Southwest Airlines narrows focus on wide passengers
Southwest Airlines is telling plump passengers to take a seat or two.
Travelers who can't fit within the 18-inch-wide space between seat armrests on Southwest planes will now be required to buy a pair of tickets, the Dallas-based carrier recently announced.
The company said its "people of size" policy had been in effect since 1980, but that it would start strictly enforcing the rule Wednesday.
Complaints from some passengers that they had been "sat on" and "smothered" by large passengers is prompting the change, Southwest said.
"We are training our employees so that they can recognize which passengers will need two seats," said Southwest spokeswoman Angela Varago, noting that the low-price, no-frills airline does not offer oversized first-class seats available on most other carriers. "We will do this discreetly."

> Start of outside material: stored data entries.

Simulation summary

| Formula | Symmetry | System | Functional | Remark | Result | expt. |
|---|---|---|---|---|---|---|
| RhCaSe₃ | Cmcm, orthorhombic | +1% biaxial strain parallel to (001) | r²SCAN-L | - | density of states within about 0.2 eV of the Fermi level 0.594 states/eV per atom | - |
| Fe2PdNi6 | C2/m | - | HISS | - | density of states within about 0.2 eV of the Fermi level 0.288 states/eV per atom; spin polarisation near the Fermi level -28.44 %; largest spin moment on one atom 3.510 μB | - |
| WV₃CN₂ | Imm2, orthorhombic | - | revTPSS | - | density of states within about 0.2 eV of the Fermi level 0.571 states/eV per atom | - |
| In₃ZnCo₄ | P4/mmm, tetragonal | - | OFR2 | - | density of states within about 0.2 eV of the Fermi level 0.626 states/eV per atom | - |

The policy, which is similar to some other airlines' girth guidelines, could create a whopping travel bill for some large-sized passengers. Two round-trip tickets on Southwest from San Diego to San Jose, for instance, cost about $370.

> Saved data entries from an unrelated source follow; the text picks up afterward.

GaIrS2Sn (space group Cm, No. 8) by DFT (r2SCAN) -> index of refraction for c-polarized light 3.274, refractive index n for polarisation along θ = 70° from z, φ = 0° from x 3.353, nb 3.529
ordered Hf0.5Zr0.5S3 (space group Pm, No. 6) by DFT (r2SCAN) -> refractive index with the optical electric field parallel to the z axis 2.304, index of refraction for a-polarized light 2.699, nb 2.841
GaIrS (space group Pmn21) by DFT (r2SCAN) -> index of refraction for a-polarized light 3.961, nb 4.068, index of refraction for c-polarized light 4.367
MgCd4S5 (space group I-4) by DFT (r2SCAN) -> ordinary refractive index 2.244, index of refraction for c-polarized light 2.244
LaGaSe2 (space group Cm) by DFT (r2SCAN) -> refractive index n for polarisation along θ = 3° from z, φ = 0° from x 3.248, refractive index n for polarisation along θ = 87° from z, φ = 180° from x 3.342, nb 3.586
ZnIn2Te3Se (space group P1) by r2SCAN and r2SCAN+rVV10 -> refractive index n for polarisation along θ = 50° from z, φ = −134° from x 2.817, refractive index n for polarisation along θ = 43° from z, φ = 19° from x 2.914, refractive index n for polarisation along θ = 76° from z, φ = 124° from x 2.936
CuLa3Se7Sn (space group P6_3, No. 173) by DFT (r2SCAN) -> ordinary refractive index 2.857, index of refraction for c-polarized light 2.825
ordered GeSe0.5S0.5 (space group R3m, No. 160) by DFT (r2SCAN) -> ordinary refractive index 3.009, index of refraction for c-polarized light 2.637
LiTlHPO3 (space group C2) by DFT (r2SCAN) -> nb 1.810, refractive index n for polarisation along θ = 64° from z, φ = 0° from x 1.829, refractive index n for polarisation along θ = 26° from z, φ = 180° from x 1.858
KHTeOF4 (space group P21) by DFT (r2SCAN) -> refractive index n for polarisation along θ = 25° from z, φ = 180° from x 1.460, nb 1.511, refractive index n for polarisation along θ = 65° from z, φ = 0° from x 1.522
ordered Sn0.5Ge0.5Se (space group Pmc2_1, No. 26) by r2SCAN and r2SCAN+rVV10 -> index of refraction for a-polarized light 3.868, nb 3.663, index of refraction for c-polarized light 3.773
CuEr3S7Si (space group P6_3, No. 173) by DFT (r2SCAN) -> ordinary refractive index 2.643, index of refraction for c-polarized light 2.590
LiO4PRb2 (space group Cmc2_1, No. 36) by DFT (r2SCAN) -> index of refraction for a-polarized light 1.564, nb 1.562, index of refraction for c-polarized light 1.562
Ba8In8O19 (space group Cm, No. 8) by DFT (r2SCAN) -> refractive index n for polarisation along θ = 86° from z, φ = 180° from x 2.056, refractive index n for polarisation along θ = 4° from z, φ = 0° from x 2.110, nb 2.119
LuY3O6 (space group C2) by DFT (r2SCAN) -> nb 1.943, refractive index n for polarisation along θ = 57° from z, φ = 0° from x 1.944, refractive index n for polarisation along θ = 33° from z, φ = 180° from x 1.945
Ca2O6SbY (space group Pc, No. 7) by DFT (r2SCAN) -> refractive index n for polarisation along θ = 9° from z, φ = 180° from x 1.894, nb 1.928, refractive index n for polarisation along θ = 81° from z, φ = 0° from x 1.931
CaO6Y2Zr (space group R3, No. 146) by DFT (r2SCAN) -> ordinary refractive index 1.985, index of refraction for c-polarized light 1.930
melilite-type Be2GeO7Sm2 by DFT (r2SCAN) -> ordinary refractive index 1.912, index of refraction for c-polarized light 1.867
C4H8ClLiO2 (space group P2_12_12_1, No. 19) by r2SCAN and r2SCAN+rVV10 -> index of refraction for a-polarized light 1.563, nb 1.536, index of refraction for c-polarized light 1.536
GeHf3O8 (space group I-42m, No. 121) by DFT (r2SCAN) -> ordinary refractive index 2.152, index of refraction for c-polarized light 2.074
GeSe4Zn2 (space group I-42m, No. 121) by DFT (r2SCAN) -> ordinary refractive index 2.566, index of refraction for c-polarized light 2.633
InPS2Se2 (space group C2, No. 5) by DFT (r2SCAN) -> refractive index n for polarisation along θ = 57° from z, φ = 0° from x 2.400, refractive index n for polarisation along θ = 33° from z, φ = 180° from x 2.443, nb 2.473
CaO4Zn3 (space group Amm2, No. 38) by DFT (r2SCAN) -> index of refraction for a-polarized light 2.046, nb 2.067, index of refraction for c-polarized light 2.012
F3IO (space group P2_12_12_1, No. 19) by DFT (r2SCAN) -> index of refraction for a-polarized light 1.754, nb 1.663, index of refraction for c-polarized light 1.745
B2BaO6Zn2 (space group P2_12_12_1, No. 19) by DFT (r2SCAN) -> index of refraction for a-polarized light 1.768, nb 1.718, index of refraction for c-polarized light 1.764
CdAsP (space group I212121) by DFT (r2SCAN) -> index of refraction for a-polarized light 3.528, nb 3.103, index of refraction for c-polarized light 3.306
Ga2MgO4 (space group P4_122, No. 91) by DFT (r2SCAN) -> ordinary refractive index 1.887, index of refraction for c-polarized light 1.887; vs experiment: Ga2MgO4 (spinel, Fd-3m): refractive index = 2 (single crystal, at 300 nm, ellipsometry)
Ge2S14Y6Zn (space group P3, No. 143) by DFT (r2SCAN) -> ordinary refractive index 2.591, index of refraction for c-polarized light 2.633
CaF10Ti2 (space group C2, No. 5) by DFT (r2SCAN) -> refractive index n for polarisation along θ = 32° from z, φ = 180° from x 1.471, nb 1.479, refractive index n for polarisation along θ = 58° from z, φ = 0° from x 1.481
SiSeS (space group Ima2) by r2SCAN and r2SCAN+rVV10 -> index of refraction for a-polarized light 2.301, nb 1.972, index of refraction for c-polarized light 1.912
BaAg2SiTe3S (space group Cm) by DFT (r2SCAN) -> refractive index n for polarisation along θ = 75° from z, φ = 180° from x 2.560, refractive index n for polarisation along θ = 15° from z, φ = 0° from x 2.817, nb 2.853
ordered SiTe1.5S0.5 (space group Cm, No. 8) by DFT (r2SCAN) -> refractive index n for polarisation along θ = 0° from z, φ = 0° from x 2.161, index of refraction for a-polarized light 2.491, nb 2.787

[AMSET without the carriers' screening of phonons (r2SCAN's bands fitted to HSE06's, with spin-orbit coupling)] CsZn4P3 (space group P4/mmm, #123): mobility of electrons at 900 K by AMSET = 23 cm²/(V s), peak power factor with electrons at 900 K by AMSET = 5.6 μW/(cm K²), Seebeck coefficient with 10¹⁹ electrons per cm³ at 900 K by AMSET = -316 μV/K, peak figure of merit with electrons at 900 K for an assumed lattice = 0.41, mobility of electrons at 900 K by AMSET along the second-best axis = 34 cm²/(V s), rate at which polar phonons scatter electrons in the pure crystal at 900 K = 245.0 per ps
[DFT (r2SCAN)] NpNiRu (space group Imma, #74) (remark: the magnetic order is undecided): largest atomic moment = 3.23 μB, magnetisation = 0.00 T, size of the spin polarisation at Fermi level = 0.00 %, lead of parallel spins over the best other order = -1 meV per magnetic atom
[DFT (r2SCAN)] PtTe (space group P42/mmc, #131) (remark: without scattering by electrons): lattice thermal conductivity along a at 300 K by the Boltzmann equation in r2SCAN = 20.81 W/(m K), lattice thermal conductivity along b at 300 K by the Boltzmann equation in r2SCAN = 20.81 W/(m K), lattice thermal conductivity along c at 300 K by the Boltzmann equation in r2SCAN = 15.25 W/(m K), mean lattice thermal conductivity with one isotope of each element at 300 K by the Boltzmann equation in r2SCAN = 19.20 W/(m K), lattice thermal conductivity in its best direction at 300 K by the Boltzmann equation in r2SCAN = 20.81 W/(m K)
[phonons alone in r2SCAN, at 300 K] NdCoGa5 (space group P4/mmm, #123): mean free path of electrons at 300 K in r2SCAN, with any correction for spin-orbit coupling = 10.7 nm, phonon-limited resistivity at 300 K = 16.72 μΩ cm
[r2SCAN+rVV10] Tl2CdSiTe4 (space group I-42m, #121): net moment = 0.00 μB per atom
[Boltzmann equation in r2SCAN+rVV10] antimony(III) selenide (space group P21/c, #14): share of the lattice thermal conductivity that is tunnelling between modes at 300 K by the Boltzmann equation in r2SCAN = 8.29 %, ratio of the lattice thermal conductivity in r2SCAN with dispersion forces at 300 K in the best direction to that in the worst = 2.92, lattice thermal conductivity in its worst direction at 300 K by the Boltzmann equation in r2SCAN = 0.60 W/(m K), mean width of the phonons, as a share of their frequency, in r2SCAN with dispersion forces at 300 K = 1.9 %, mean lattice thermal conductivity at 300 K by the Boltzmann equation in r2SCAN = 1.21 W/(m K) [measured: Sb2Se3 (Pnma): thermal conductivity 1 W/(m K) (300 K)]
[DFT (r2SCAN)] Ho2S (111) (space group Pnma, #62): surface energy = 0.99 J/m²
[DFT (r2SCAN)] orthorhombic magnesium silicon nitride (space group Pna21, #33): density = 3.15 g/cm³, energy above competing phases = -215 meV/atom, cohesive energy = 5.36 eV/atom [measured: density 3140 kg/m³ (ceramic, 300 K)]
[DFT (r2SCAN)] aluminium monosulfide (space group R3m, #160): hydrostatic piezoelectric coefficient = 0.4 pC/N, least principal strain coefficient in a field along the polar axis = 0.0 pC/N, largest piezoelectric shear coefficient = 2.3 pC/N, largest coupling of a shear thickness vibration = 0.2 %
[G0W0@r2SCAN] Mg3TcN4 (space group Pmn21, #31): lifetime of electrons at 2 eV by G0W0 = 1.2 fs, inelastic mean free path of electrons at 2 eV by G0W0 = 0.207 nm, inelastic mean free path of electrons at 5 eV by G0W0 = 0.5 nm
[DFT (r2SCAN)] Zr3P (101) (space group P42/n, #86): work function = 3.46 eV
[DFT (r2SCAN)] LuCuAs2 (space group P4/nmm): plasma energy in r2SCAN = 5.44 eV, resistivity at 300 K of a square wire 8 nm wide in r2SCAN = 34.2 μΩ cm, phonon-limited resistivity at 77 K by Ziman's formula in r2SCAN = 4.12 μΩ cm, Drude lifetime of the electrons at 300 K in r2SCAN = 7.3 fs, rise of the phonon-limited resistivity with temperature at 300 K = 0.351 % per K, ratio of the highest to the lowest resistivity by direction in r2SCAN = 12.63
[DFT (r2SCAN)] LiCaNi2Ge2 (01-12) (space group P-3m1, #164), spin-unpolarized: work function = 4.03 eV
[DFT (r2SCAN)] Sc5Ti3N8 (space group R-3m, #166), anion: N: energy of hydrolysis to NH3 = -1.50 eV per H₂O
[hybrid DFT (HSE06)] bismuth orthotantalate (space group Pnna, #52): calculated least direct gap = 4.49 eV, calculated band gap with spin-orbit coupling = 4.18 eV [measured: BiTaO4 (P-1): band gap 2.77 eV (powder, UV-visible diffuse reflectance); BiTaO4 (phase not stated): band gap 2.6 eV]
[DFT (r2SCAN)] KNaMg2Si4O10F2 (space group C2/m): static permittivity = 6.2
[hybrid DFT (HSE06)] neodymium oxyselenide (space group P-3m1, #164): lattice thermal conductivity along a at 300 K by the Boltzmann equation in HSE06 = 14.01 W/(m K), lattice thermal conductivity along b at 300 K by the Boltzmann equation in HSE06 = 14.01 W/(m K), lattice thermal conductivity along c at 300 K by the Boltzmann equation in HSE06 = 9.29 W/(m K), free path beyond which half of the heat is carried at 300 K by the Boltzmann equation in HSE06 = 44.4 nm, mean lattice thermal conductivity with one isotope of each element at 300 K by the Boltzmann equation in HSE06 = 13.22 W/(m K), share of the heat-carrying phonons' scattering that is by four-phonon collisions in HSE06 at 300 K = 5 %
[DFT (r2SCAN)] CaCuIn5 (space group P4/mmm, #123): volume = 23.6 Å³ per atom
[DFT (r2SCAN)] DyIr2Si2 (space group P4/nmm, #129): bulk modulus = 196 GPa
[r2SCAN+rVV10] LiHf3Se6 (space group P-3m1, #164): spin polarisation of the current, negative for the minority spin = 0.00 %, root-mean-square Fermi velocity = 5.15 10⁵ m/s, lowest plasma frequency of any direction = 0.31 eV, resistivity times mean free path = 35.5 10⁻¹⁶ Ω m², resistivity times mean free path, along the best axis = 23.7 10⁻¹⁶ Ω m², plasma frequency along a = 3.30 eV
[DFT (r2SCAN)] ZrTa2C3 (space group P-3m1), (10-12) surface: work function = 3.36 eV
[DFT-PBEsol] Sr2Cu2ZnO2S2 (space group I4/mmm, #139): shear modulus = 49 GPa, Young's modulus = 124 GPa
[hybrid DFT (HSE06)] BaSnS2 (space group P21/c): least vertical distance from the electrons' band to the next, near its edge, in HSE06, up to 5 eV = 0.38 eV
[r2SCANh, of the electrons alone, at long wavelengths] Sc4As2O9 (space group P1, #1): birefringence = 0.105, refractive index = 1.934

Survey: Workers say image matters
A survey finds many American workers have sought jobs at their companies because of the positive image the businesses project.

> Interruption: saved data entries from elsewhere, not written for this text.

Calculated properties

HISS predicts that the ordered CdS₀.₆Se₀.₂Te₀.₂(010) surface (space group Imm2) (4.3 Å thick film) has a valence band maximum below the vacuum level of 5.99 eV.
GGA-PBEsol gives the Fr₂SnI₄(100) surface (space group I4/mmm) (6.1 Å thick film) a valence band maximum below the vacuum level of 4.69 eV.
HSE gives the BaTlAs(112̄0) surface (space group P3m1) (9.2 Å thick film) a valence band maximum below the vacuum level of 3.60 eV.
HSE predicts that the Li₃Ba₂TaN₄(001) surface (space group C2/c) (19.2 Å thick film) has a valence band maximum below the vacuum level of 3.44 eV.
HSE gives the BaSrZnP₂(110) surface (space group Cmc2₁) (8.2 Å thick film) a valence band maximum below the vacuum level of 3.18 eV.
HSE gives the CsGeSbBr₆(112̄0) surface (space group P312) (3.6 Å thick film) a valence band maximum below the vacuum level of 6.41 eV.
GGA-PBEsol predicts that the LuHOSe(100) surface (space group P2₁/m) (10.1 Å thick film) has a valence band maximum below the vacuum level of 5.17 eV.
HSE06+D3 gives a 2D form of ordered ZrSnS₃.₅Se₀.₅ (space group Pm) (2 monolayers) (remark: doubtful) a valence band maximum below the vacuum level of 7.08 eV.
TASK predicts that the (100) surface of MgHgS2 (space group Pna21) (10.6 Å film) has a valence band maximum below the vacuum level of 6.30 eV.
DFT-LDA predicts that a 2D form of WSSe (space group Pnnm) (2 monolayers) has a valence band maximum below the vacuum level of 5.37 eV.
r²SCAN gives the K₂PtH₄(100) surface (space group P4₂/mnm) (5.6 Å thick film) a valence band maximum below the vacuum level of 4.91 eV.
HSE12s gives a 2D form of CdBr₂ (cadmium bromide) (space group R3̄m) (2 monolayers) a valence band maximum below the vacuum level of 8.21 eV.
HISS gives the InGa₄NAs₄(112̄0) surface (space group R3m) (7.8 Å thick film) a valence band maximum below the vacuum level of 5.79 eV.
WC gives a (001) film of BaMgS2 (about 9 Å thick (on the ordered crystal's own axes), with Pb for the outermost Ba) a valence band maximum below the vacuum level of 5.36 eV.
HSE gives the (100) surface of Mg2SnSiAs4 (space group I-4) (6.0 Å film) a valence band maximum below the vacuum level of 5.31 eV.
MS0 gives the Rb₃RhH₆(110) surface (space group Fm3̄m) (6.1 Å thick film) a valence band maximum below the vacuum level of 3.38 eV.
r²SCAN gives the Li₂PbGeSe₄(100) surface (space group I4̄2m) (6.8 Å thick film) a valence band maximum below the vacuum level of 6.29 eV.
r²SCAN predicts that the Ag₂PbMnCl₆(101̄0) surface (space group R3̄) (7.7 Å thick film) has a valence band maximum below the vacuum level of 6.60 eV.
HISS predicts that the ordered Rb₀.₅K₂.₅P(112̄0) surface (space group P3m1) (14.1 Å thick film) has a valence band maximum below the vacuum level of 2.34 eV.
HSE gives the K₂NaNbSe₄(100) surface (space group I4̄2m) (12.0 Å thick film) a valence band maximum below the vacuum level of 6.15 eV.
r²SCAN predicts that the Mg₂HfO₄(010) surface (space group C2/m) (8.2 Å thick film) has a valence band maximum below the vacuum level of 4.55 eV.
HISS gives a 2D form of 14H polytype of lead iodide (3 monolayers) a valence band maximum below the vacuum level of 7.02 eV.
DFT-LDA predicts that a 2D form of Sn₂GeS₂Se₄ (space group C2/m) (2 monolayers) has a valence band maximum below the vacuum level of 6.10 eV.
HSE predicts that the Ag₂GaBO₄(100) surface (space group I4̄) (9.7 Å thick film) has a valence band maximum below the vacuum level of 6.00 eV.
GGA-PBEsol gives the Cu₂HgSiSSe₃(010) surface (space group Cm) (4.0 Å thick film) a valence band maximum below the vacuum level of 5.55 eV.
r2SCAN+D3(BJ) gives the Rb₂NaRuF₆(110) surface (space group Fm3̄m) (9.0 Å thick film) a valence band maximum below the vacuum level of 4.38 eV.
PBEsol+SOC gives the BaCuCrTe₃(010) surface (space group P2₁/m) (4.2 Å thick film) a valence band maximum below the vacuum level of 4.53 eV.
MS1 gives a 2D form of MgVI₄ (space group P2/m) (2 monolayers) a valence band maximum below the vacuum level of 5.29 eV.
GGA-PBEsol predicts that a 2D form of Hf₂TiS₄Se₂ has a valence band maximum below the vacuum level of 5.66 eV.
HISS predicts that the (010) surface of Sr2SiO4 (space group Fddd) (10.2 Å film) has a valence band maximum below the vacuum level of 6.45 eV.
GGA-PBEsol predicts that the ordered Cd₀.₈Zn₀.₂Se₀.₄Te₀.₆(112̄0) surface (space group R3m) (8.8 Å thick film) has a valence band maximum below the vacuum level of 5.44 eV.
rVV10 predicts that a sheet of NbS2Br2 (space group C2/m) (1 layer) has a valence band maximum below the vacuum level of 5.74 eV.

In the poll of 1,002 Americans, Maritz Research found 49 percent said their companies' brand-names and image were major factors in working for those businesses and not for competitors.
And more than half, or 53 percent, said they felt strongly enough about what their companies make or do to recommend the firms to friends, family members and even colleagues at other companies.
Moreover, Maritz found "brand pride" was strongly associated with better job satisfaction.
"These findings show that brand image plays a key role in attracting and retaining employees," said Rick Garlick of St. Louis-based Maritz.
Economy: CEOs say job creation key to recovery by year's end
American CEOs are confident the nation's economy will keep recovering, but in a survey of 1,450 executives of small-to mid-sized American companies by Tec International, they predict a full rebound won't happen until the end of 2002.
Seventy-six percent of the CEOs polled said they expect the economy to recover by the end of the year. The retail sector is expected to recover the fastest, while telecommunications will take the longest amount of time.
The survey is conducted quarterly by TEC International, an organization of CEOs of small to mid-sized firms.
Fifty-one percent of the CEOs cited job creation as the most important business strategy to begin during the next six months.